▶ What needs to be done: Could you repeat every record below exactly as written?

▶ Input for this task:

Pr2V9Rh2Pd (Cmcm)

The starting structure is that of Ho2Pd3Al9 (Cmcm), with Ho replaced by Pr, Al replaced by V, and the Pd on one of its sites replaced by Rh.

VASP relaxed the atoms and the lattice in PBE, with PBE PAW potentials (V_pv, Rh_pv, Pd, Pr_3), a 520 eV cutoff, Gaussian smearing of 0.1 eV and 4×4×3 k-points along the computed cell's own vectors. The spins are collinear and spin–orbit coupling is left out, so no moment has an orbital part. An atom's moment is the part within a sphere round it, so the atoms' moments needn't add up to the cell's.

Computing times, on virtual CPUs of a shared server
Method | k-points | Work | Runs | Total CPU time
PBE (VASP) | 4×4×3 | 1 cell of 28 atoms, relaxed | 8 | 19 h
A total includes any relaxation, mostly from another method's geometry, and further runs for band edges, spin states, other properties or references, whose cells and meshes can differ.

The 4f electrons of Pr are frozen in the core, as in Pr³⁺, so no computed moment includes theirs. By Hund's rules the free ion has 3.2 μB, from spin and orbit together, and a crystal's field can lower that. The PBE formation energy is against the pure elements, each relaxed by the same method, and has no fitted corrections. In a test on known compounds, such values lay typically 0.05 eV per atom from measured enthalpies, and over 0.18 in one case of ten. It doesn't show whether the crystal is stable against other compounds.

The crystal is orthorhombic, Cmcm (No. 63), with a = 12.811 Å, b = 8.109 Å, c = 9.062 Å. These and the sites are of the conventional cell, and the computed one has 28 atoms.

Element | Site | Position | Spin moment in PBE, without the 4f electrons of Pr (μB)
V | 4c | 0, 0.1591, 1/4 | 0.00
V | 16h | 0.1728, 0.1814, 0.1010 | 0.00
V | 8f | 0, 0.3441, 0.0169 | 0.00
V | 8g | 0.1027, 0.4433, 1/4 | 0.00
Rh | 8e | 0.3163, 0, 0 | 0.00
Pd | 4a | 0, 0, 0 | 0.00
Pr | 8g | 0.3598, 0.3267, 1/4 | 0.00

Property | Method and value
Net spin moment of the 28-atom cell, without the 4f electrons of Pr | PBE gives 0.00 μB
Formation energy | PBE gives −0.007 eV/atom
Volume | PBE gives 16.81 Å³ per atom

In PBE the state given has no atom with a moment of 0.1 μB or more, and no gap or one of under 0.1 eV. Its spins started with sizes of 2.5 μB on V. The crystal was relaxed from a start with parallel spins. No antiparallel start was tried, and one might keep its moments. The relaxation kept the symmetry of the atoms and their starting spins. Any distortions of under 0.02 Å were then averaged out.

▶ Solution to the problem:
Pr2V9Rh2Pd (Cmcm)

The starting structure is that of Ho2Pd3Al9 (Cmcm), with Ho replaced by Pr, Al replaced by V, and the Pd on one of its sites replaced by Rh.

VASP relaxed the atoms and the lattice in PBE, with PBE PAW potentials (V_pv, Rh_pv, Pd, Pr_3), a 520 eV cutoff, Gaussian smearing of 0.1 eV and 4×4×3 k-points along the computed cell's own vectors. The spins are collinear and spin–orbit coupling is left out, so no moment has an orbital part. An atom's moment is the part within a sphere round it, so the atoms' moments needn't add up to the cell's.

Computing times, on virtual CPUs of a shared server
Method | k-points | Work | Runs | Total CPU time
PBE (VASP) | 4×4×3 | 1 cell of 28 atoms, relaxed | 8 | 19 h
A total includes any relaxation, mostly from another method's geometry, and further runs for band edges, spin states, other properties or references, whose cells and meshes can differ.

The 4f electrons of Pr are frozen in the core, as in Pr³⁺, so no computed moment includes theirs. By Hund's rules the free ion has 3.2 μB, from spin and orbit together, and a crystal's field can lower that. The PBE formation energy is against the pure elements, each relaxed by the same method, and has no fitted corrections. In a test on known compounds, such values lay typically 0.05 eV per atom from measured enthalpies, and over 0.18 in one case of ten. It doesn't show whether the crystal is stable against other compounds.

The crystal is orthorhombic, Cmcm (No. 63), with a = 12.811 Å, b = 8.109 Å, c = 9.062 Å. These and the sites are of the conventional cell, and the computed one has 28 atoms.

Element | Site | Position | Spin moment in PBE, without the 4f electrons of Pr (μB)
V | 4c | 0, 0.1591, 1/4 | 0.00
V | 16h | 0.1728, 0.1814, 0.1010 | 0.00
V | 8f | 0, 0.3441, 0.0169 | 0.00
V | 8g | 0.1027, 0.4433, 1/4 | 0.00
Rh | 8e | 0.3163, 0, 0 | 0.00
Pd | 4a | 0, 0, 0 | 0.00
Pr | 8g | 0.3598, 0.3267, 1/4 | 0.00

Property | Method and value
Net spin moment of the 28-atom cell, without the 4f electrons of Pr | PBE gives 0.00 μB
Formation energy | PBE gives −0.007 eV/atom
Volume | PBE gives 16.81 Å³ per atom

In PBE the state given has no atom with a moment of 0.1 μB or more, and no gap or one of under 0.1 eV. Its spins started with sizes of 2.5 μB on V. The crystal was relaxed from a start with parallel spins. No antiparallel start was tried, and one might keep its moments. The relaxation kept the symmetry of the atoms and their starting spins. Any distortions of under 0.02 Å were then averaged out.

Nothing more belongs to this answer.